* Supplied passage:
Re: Updating large amounts of data

Marco Neumann Thu, 13 Sep 2018 02:56:58 -0700

Rob, keeping fuseki live wasn't stated as a requirement for 1. so my advise
stands. we are running similar updates with fresh data frequently.


Markus, to keep fuseki downtime at a minimum you can pre-populate tdb into
a temporary directory as well and later switch between directories. don't
forget to run the tdb optimizer to generate the stats.opt file.


On Thu, Sep 13, 2018 at 10:33 AM Rob Vesse <[email protected]> wrote:

> I am not sure tdbloader/tbdloader2 scripts help in this case.  This is an
> online update of a running Fuseki instance backed by TDB from what has been
> described.
>
> Since a TDB instance can only be safely used by a single JVM at a time
> using those scripts would not be a viable option here unless the OP was
> willing to stop Fuseki during updates as otherwise it would either fail
> (because the built in TDB mechanisms would prevent it) or it would risk
> causing data corruption
>
> Rob
>
> On 13/09/2018, 10:11, "Marco Neumann" <[email protected]> wrote:
>
>     Markus, the tdbloader2 script is part of the apache-jena distribution.
>
>     let me know how you get on and how this improves your data load
> process.
>
>     Marco
>
>
>
>     On Thu, Sep 13, 2018 at 9:58 AM Markus Neumann <
> [email protected]>
>     wrote:
>
>     > Hi Marco,
>     >
>     > as this is a project for a customer, I'm afraid we can't make the
> data
>     > public.

* Goal of the exercise:
Decide whether each of these statements agrees with the thread on updating large amounts of data, answering yes or no and quoting the deciding words exactly: 1. Several JVMs can safely use one TDB instance at the same time. 2. The apache-jena distribution includes the tdbloader2 script. 3. Keeping fuseki live was stated as a requirement for 1.

* Raw data:
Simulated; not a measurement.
{"formula": "Li5PaO5", "space_group": "C2/m", "property": "spin–orbit splittings at the band edges", "method": {"name": "r²SCAN with spin–orbit coupling", "program": "dft", "known_error": "In our tests on 11 semiconductors with no atom heavier than tellurium, r²SCAN's split-off energies were typically 5% under the measured ones (in Carrier and Wei, arXiv:cond-mat/0403409), while its gaps are usually too narrow, and its spin splittings have had only one test against measurement (Sakano et al., arXiv:1205.3005)."}, "notes": ["The bands, and so the gap, were made self-consistent with spin–orbit coupling, with no atom moved.", "The crystal has an inversion, which with time reversal keeps every level twofold, so no band's spins are split.", "Coordinates of k are in the reciprocal axes of the conventional cell.", "The remaining notes are on the crystal's structure and ground state.", "Few compounds of Pa have been made, so a missing competing phase is likelier than usual.", "Where empty 5f levels set the gap, that in r²SCAN can be far narrower than a hybrid functional's, and we haven't tested it against measurement.", "With spin–orbit coupling a gap in r²SCAN is usually too narrow, so it needn't be nearer the real one than the gap without."], "values": {"r²SCAN_gap_without_the_coupling_eV": 3.54, "r²SCAN_gap_with_the_coupling_eV": 3.26, "valence_top_at": "Γ", "conduction_bottom_at": "near k = (0, 0.58, 0)", "valence_spin_splitting_meV": 0, "valence_spin_splitting_coefficient_α_eV_Å": 0, "conduction_spin_splitting_meV": 0, "conduction_spin_splitting_coefficient_α_eV_Å": 0}, "structure": {"cell": {"a": 10.162, "b": 4.373, "c": 6.1, "beta": 111.26}, "sites": [["Li", "2a", 0, 0, 0], ["Li", "4i", 0.2792, 0, 0.1528], ["Li", "4i", 0.3093, 0, 0.642], ["Pa", "2c", 0, 0, 0.5], ["O", "2d", 0, 0.5, 0.5], ["O", "4i", 0.1483, 0, 0.3153], ["O", "4i", 0.1739, 0, 0.8235]], "relaxed_in": "r²SCAN", "starting_structure": "a calculated one from the Alexandria database"}, "ground_state": {"method": "r²SCAN", "program": "dft", "energy_above_hull_meV_per_atom": 19, "magnetic_order": "none"}, "notes_on_the_results": {"notes": ["Without the coupling, the valence edge at the zone-boundary point k = (1, 0, −0.5) has three levels within 415 meV. With it, the second pair of levels there lies 218 meV lower than the first, and the third 1.30 eV lower. The closest fit to one threefold level has a split-off energy of 1.15 eV. That doesn't count as a value, since levels so far apart may be unrelated, and fit by chance.", "Without the coupling, the conduction edge isn't a threefold level that lies clear of the other bands, so it gets no split-off energy."]}, "run_times": {"this_property": ["r²SCAN+SOC single point with band energies (11 atoms, 72 k-points, with a search for the band edges over many further k-points): 8 s on 16 vCPUs (Intel Xeon)."]}}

* Problem solution:
1. No: "a TDB instance can only be safely used by a single JVM at a time"
2. Yes: "the tdbloader2 script is part of the apache-jena distribution"
3. No: "keeping fuseki live wasn't stated as a requirement for 1."